- 2015 Federal Election
New chief chosen, treaty vote coming
The K’ómoks First Nation has re-elected Chief Ernie Hardy three months before band members decide whether to send an Agreement in Principle (AIP) to the next stage of the B.C. Treaty Commission process.
On Thursday, Hardy defeated challenger Robert Everson by a vote of 68-51.
Stewart Hardy and Barb Mitchell were re-elected to council.
Chief Hardy, who has served 18 consecutive years with the band, is a strong advocate of KFN treaty making.
“I am thankful to the people who support me and I look forward to another term representing K’ómoks,” Hardy said in a news release. “Now, we can focus more of our energy on the upcoming AIP vote.”
K’ómoks members will vote to approve or reject a draft AIP on March 26.
“The Agreement in Principle is not legally binding itself, it’s more of an approval vote to decide whether we should move on for further negotiations or hold back a little bit,” band spokesperson Melissa Quocksister said.
KFN treaty negotiations have been in Stage Four — the critical stage of the six-stage treaty process — since 2007. Last year, the band indicated it was nearing completion of the AIP.
The KFN, the province and the federal government are attempting to reach an agreement on a variety of issues such as land interests that will form the basis of the treaty.
Access at Goose Spit has been a serious roadblock to negotiations.
The tip of the spit is KFN reserve land.
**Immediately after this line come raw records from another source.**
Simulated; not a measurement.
{"formula": "Er3Pt", "space_group": "Pnma", "property": "Bader charges", "method": {"name": "r²SCAN, with Bader's analysis of the density", "program": "our DFT code", "known_error": "In our tests on ten compounds of lanthanides with 4f in the core, our DFT code's charge on the lanthanide was 0.03 to 0.08 e higher than VASP's, and no other element's differed by more."}, "notes": ["A Bader charge is not an oxidation state: in a salt it's usually smaller, and in an alloy it also counts how the atoms share the space.", "Our own script averages the atoms' charges, and gives any maximum of the density on a bond between two like atoms of a non-metal or metalloid to those atoms.", "Electrons between the atoms, as in an electride, count as an atom's unless the density has a maximum there.", "The values leave out spin–orbit coupling.", "The remaining notes are on the crystal's structure and ground state.", "Er is calculated as trivalent, with its 4f electrons held in the core, so their moment and levels are left out. Its PAW file is pslibrary's, regenerated with an added f projector that was set by agreement with VASP.", "The ground state's values with spin–orbit coupling are our DFT code's without it, plus the changes that VASP finds in r²SCAN, since our DFT code can't add it with our PAW files that hold 4f electrons in the core."], "caution": "The crystal's structure or ground state is in some doubt; see the notes after the results.", "structure": {"cell": {"a": 6.964, "b": 9.492, "c": 6.385}, "sites": [["Er", "4c", 0.0266, 0.25, 0.1316], ["Er", "8d", 0.176, 0.0618, 0.6808], ["Pt", "4c", 0.3856, 0.25, 0.95]], "relaxed_in": "r²SCAN", "starting_structure": "a calculated one from the Materials Project"}, "values": {"mean_charges_e": {"Er": 0.93, "Pt": -2.8}, "mean_basin_volumes_Å3": {"Er": 23.1, "Pt": 36.1}}, "ground_state": {"method": "r²SCAN", "program": "our DFT code", "energy_above_hull_meV_per_atom": 5, "magnetic_order_without_4f_moments": "ferromagnetic", "kind_of_order_is_decided_in_this_method": false}, "notes_on_the_results": {"notes": ["The remaining notes are on the crystal's structure and ground state.", "The magnetic order is undecided, since the lowest states are too close to rank with confidence. DFT often gives a metal weak moments, outside its 4f shells, that the real one lacks, so this one's may not be real."]}, "run_times": {"this_property": ["Our DFT code, r²SCAN single point with Bader charges (16 atoms, 240 k-points, spin-polarised): 2.0 min on 16 vCPUs (AMD EPYC)."]}}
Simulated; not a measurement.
{"formula": "Na2RhH2F8", "space_group": "C2/m", "property": "electric field gradients and quadrupole couplings", "method": {"name": "r²SCAN", "program": "dft", "known_error": "In our tests on 74 crystals, none a known magnet or with a U, 83 quadrupole couplings lay typically 10% from the measured ones, but small ones can be far off, and in four salts with nearly degenerate d orbitals Fe's Mössbauer splittings were mostly 1.6 to 3 times too large."}, "notes": ["The gradients are for atoms at rest. Vzz is the tensor's principal value of largest size. A coupling is the size of eQVzz/h, for the isotope's tabulated quadrupole moment Q (Stone, IAEA, INDC(NDS)-0833, 2021). A site's number counts its element's sites in the structure's order.", "The gradients are those of the magnetic state, whose order, uneven filling of the orbitals or slight distortion can give a site a gradient or an asymmetry that the structure's symmetry forbids. Where it makes a site's atoms differ, the largest is given. An NQR line leaves out the hyperfine field of that order, which would split it.", "Our tests had no ²H.", "The remaining notes are on the crystal's structure and ground state.", "r²SCAN can choose the wrong magnetic order, or give one to a crystal that really has none."], "caution": "The crystal's structure or ground state is in some doubt; see the notes after the results.", "structure": {"cell": {"a": 7.382, "b": 7.987, "c": 5.441, "beta": 114.49}, "sites": [["Na", "4g", 0, 0.2633, 0], ["Rh", "2c", 0, 0, 0.5], ["H", "4i", 0.351, 0, 0.2787], ["F", "4i", 0.1438, 0, 0.2669], ["F", "4i", 0.4645, 0, 0.2341], ["F", "8j", 0.1642, 0.1681, 0.7329]], "relaxed_in": "r²SCAN", "starting_structure": "a guess, made by putting other elements into another crystal's structure, and relaxing or resizing it with learned potentials"}, "values": {"sites": {"Na": {"Vzz_1e21_V_per_m2": 0.37, "asymmetry": 0.43, "Vzz_axis": "at 72° to its shortest bond (to F)", "isotope": "23Na", "quadrupole_coupling_size_MHz": 0.941, "highest_NQR_line_MHz": 0.485}, "Rh": {"Vzz_1e21_V_per_m2": -21.4, "asymmetry": 0.0}, "H": {"Vzz_1e21_V_per_m2": 3.09, "asymmetry": 0.0, "isotope": "2H", "quadrupole_coupling_size_MHz": 0.213, "highest_NQR_line_MHz": 0.16}, "F1": {"Vzz_1e21_V_per_m2": 17.6, "asymmetry": 0.06}, "F2": {"Vzz_1e21_V_per_m2": 20.4, "asymmetry": 0.06}, "F3": {"Vzz_1e21_V_per_m2": 16.4, "asymmetry": 0.35}}}, "ground_state": {"method": "r²SCAN", "program": "dft", "energy_above_hull_meV_per_atom": 0, "magnetic_order": "ferromagnetic", "kind_of_order_is_decided_in_this_method": false}, "notes_on_the_results": {"notes": ["The remaining notes are on the crystal's structure and ground state.", "The magnetic order is undecided, since the lowest states are too close to rank with confidence.", "The gap depends on the order: in r²SCAN and on the same k-points, another state, with opposed spins and no net moment, has a gap that is 0.07 eV wider.", "Without a U, the gap in r²SCAN of a compound with moments on an open d shell can be several times too narrow.", "The ground state leaves out spin–orbit coupling, which is strong on Rh, and can change or remove the moments, and with them the order and any gap."]}, "run_times": {"this_property": ["r²SCAN single point with electric field gradients (13 atoms, 294 k-points, spin-polarised): 27 s on 16 vCPUs (Intel Xeon)."]}}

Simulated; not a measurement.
{"formula": "LaPtGe", "space_group": "I4_1md", "property": "surface energy and work function", "of": {"face": "(1 1 2)", "terminations": ["Pt, with La at 0.48 Å beneath it as cut", "Ge, with La at 0.45 Å beneath it as cut"]}, "method": {"name": "r²SCAN on a slab", "program": "dft", "known_error": "In our r²SCAN tests, work functions were 0.2 eV too low on average and up to 0.7 (37 faces of 16 crystals), and five elements' mean surface energies within 21% of measurement; compounds' are untested."}, "notes": ["The surface stress is rough: in our test on one face of a metal, it went from 0.8 to 1.9 N/m with the mesh and the thickness.", "The cut breaks 12.2 La–Ge (3.27 to 3.33 Å), 12.2 La–Pt (3.28 to 3.29 Å) and 4.1 Pt–Ge (2.49 Å) bonds per nm², for the two new faces together.", "The slab's two sides differ, so its energy and stress are their means, and any pair of numbers is in the order of the terminations.", "The slab is bare and stoichiometric. A learned potential (PET-OMat) chose its cut and starting positions, from which r²SCAN relaxed it, with its middle held. A reconstruction may have been missed, and no other thickness was tried.", "The values leave out spin–orbit coupling."], "structure": {"cell": {"a": 4.289, "c": 15.044}, "sites": [["La", "4a", 0, 0, 0], ["Pt", "4a", 0, 0, 0.4146], ["Ge", "4a", 0, 0, 0.5808]], "relaxed_in": "r²SCAN", "starting_structure": "a calculated one from the Materials Project", "slab": {"atoms": 30, "thickness_A": 14.1, "surface_cell": {"a": 6.07, "b": 8.11, "gamma": 90.0}}}, "values": {"mean_surface_energy_J_per_m2": 1.01, "work_function_eV": [3.57, 3.8], "mean_tensile_surface_stress_averaged_over_directions_N_per_m": 1.0, "outer_atoms_move_out_from_slab_middle_A": [{"Pt": -0.43}, {"Ge": -0.1}]}, "ground_state": {"method": "r²SCAN", "program": "dft", "energy_above_hull_meV_per_atom": 0, "magnetic_order": "none"}, "run_times": {"this_property": ["The learned potential PET-OMat, first guess at the structure, which DFT may not use (6 atoms): 8 s on 4 vCPUs (AMD EPYC).", "The learned potential PET-OMat, screening and relaxations of candidate slabs, 3 runs (at most 112 atoms): from 35 s (1 face) to 1.7 min (12 faces) on 16 vCPUs, summing to 3.1 min.", "r²SCAN relaxation in a fixed cell, 5 runs (cell with vacuum): from 15 s (12 atoms, 81 k-points, 4 steps) to 5.5 min (48 atoms, 25 k-points, 6 steps) on 16 vCPUs (AMD EPYC), summing to 10 min.", "r²SCAN single point, 7 runs: from 20 s (12 atoms, 169 k-points, cell with vacuum) to 4.4 min (48 atoms, 49 k-points, cell with vacuum) on 16 vCPUs (AMD EPYC), summing to 11 min.", "r²SCAN single point, 3 runs (6 atoms): from 94 s (1,521 k-points) to 2.9 min (1,512 k-points) on 4 vCPUs (AMD EPYC), summing to 7.2 min.", "Together these used 7.0 vCPU-hours.", "These runs were for 5 cuts of its faces together."]}}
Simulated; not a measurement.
{"formula": "Ni3Cu2Zn2", "space_group": "C2/m", "property": "magnetic ground state among collinear orders", "method": {"name": "r²SCAN", "program": "dft", "known_error": "On metals of V to Ni other than oxides and halides in our tests, it told rightly whether a magnet has a net moment or is an antiferromagnet in 82 of 96, made strong magnets' net moments 14% too large on average, and gave moments to 13 of 22 that have no magnetic order. Its competing phases and elements may have used any of our builds. Put on one zero, their energies agreed within 0.13 meV per atom in nine of ten, but about one magnetic run in fifty ended in another state."}, "notes": ["The moments are spins alone, and a site's is that within a sphere whose radius is about 0.4 of its atom's shortest bond.", "A label such as Ni1 counts that element's sites, in the structure's order.", "Moments that are too large can reverse the polarisation's sign, as they do in iron.", "In our tests r²SCAN made most magnetic metals' net moments too large, a few by over half. A weak moment can be several times too large, and even a large one may not be real."], "caution": "Some of these results are doubtful; see the notes after them.", "values": {"magnetic_order": "ferromagnetic", "kind_of_order_is_decided_in_this_method": false, "net_moment_μB_per_formula_unit": 0.78, "magnetisation_T": 0.11, "site_moments_μB": {"Ni1": 0.39, "Ni2": 0.24}, "spin_polarisation_at_fermi_level_percent": -30, "list_of_orders": [{"order": "parallel spins", "energy_meV_per_magnetic_atom": 0}, {"order": "spins opposed in none of the Ni2–Ni2 pairs at 2.50 Å and all at 4.42 Å", "energy_meV_per_magnetic_atom": 0.8}, {"order": "spins opposed in half of the Ni2–Ni2 pairs at 2.50 Å and half at 4.42 Å (0.2 μB on only 1/3 of the Ni)", "energy_meV_per_magnetic_atom": 1.9}, {"order": "no moments", "energy_meV_per_magnetic_atom": 5.2}]}, "structure": {"cell": {"a": 7.905, "b": 3.598, "c": 5.68, "beta": 98.24}, "sites": [["Ni", "2a", 0, 0, 0], ["Ni", "4i", 0.2831, 0, 0.8601], ["Cu", "4i", 0.1441, 0, 0.4259], ["Zn", "4i", 0.4277, 0, 0.2736]], "relaxed_in": "r²SCAN", "starting_structure": "a calculated one from the Alexandria database"}, "ground_state": {"method": "r²SCAN", "program": "dft", "energy_above_hull_meV_per_atom": 53}, "notes_on_the_results": {"notes": ["By their coarse meshes of k-points, the list's energies can be several meV off.", "The polarisation is averaged over about 0.1 eV, and is negative since it favours the minority spin.", "The magnetic order is undecided, since the lowest states are too close to rank with confidence. One of them has opposed spins and no net moment, and the values are for another. DFT often gives a metal weak moments that the real one lacks, so this one's may not be real.", "This is the lowest state found from 14 collinear starts. The list's distances and energies, per Ni, are from rougher runs with fewer k-points, on the structure relaxed from parallel spins. With the two compared states relaxed and with the full k-points, the best other state lies 0.8 meV per Ni higher."]}}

It also serves as a Department of National Defence military training site, which means First Nations people are required to identify themselves to security guards if they wish to access the area.
The treaty team is demanding unrestricted access through the middle portion of the spit and the foreshore, and transfer of a 9.8-hectare portion to the KFN.
Neither provincial negotiators nor Minister of Indian Affairs and Northern Development John Duncan could be reached for comment.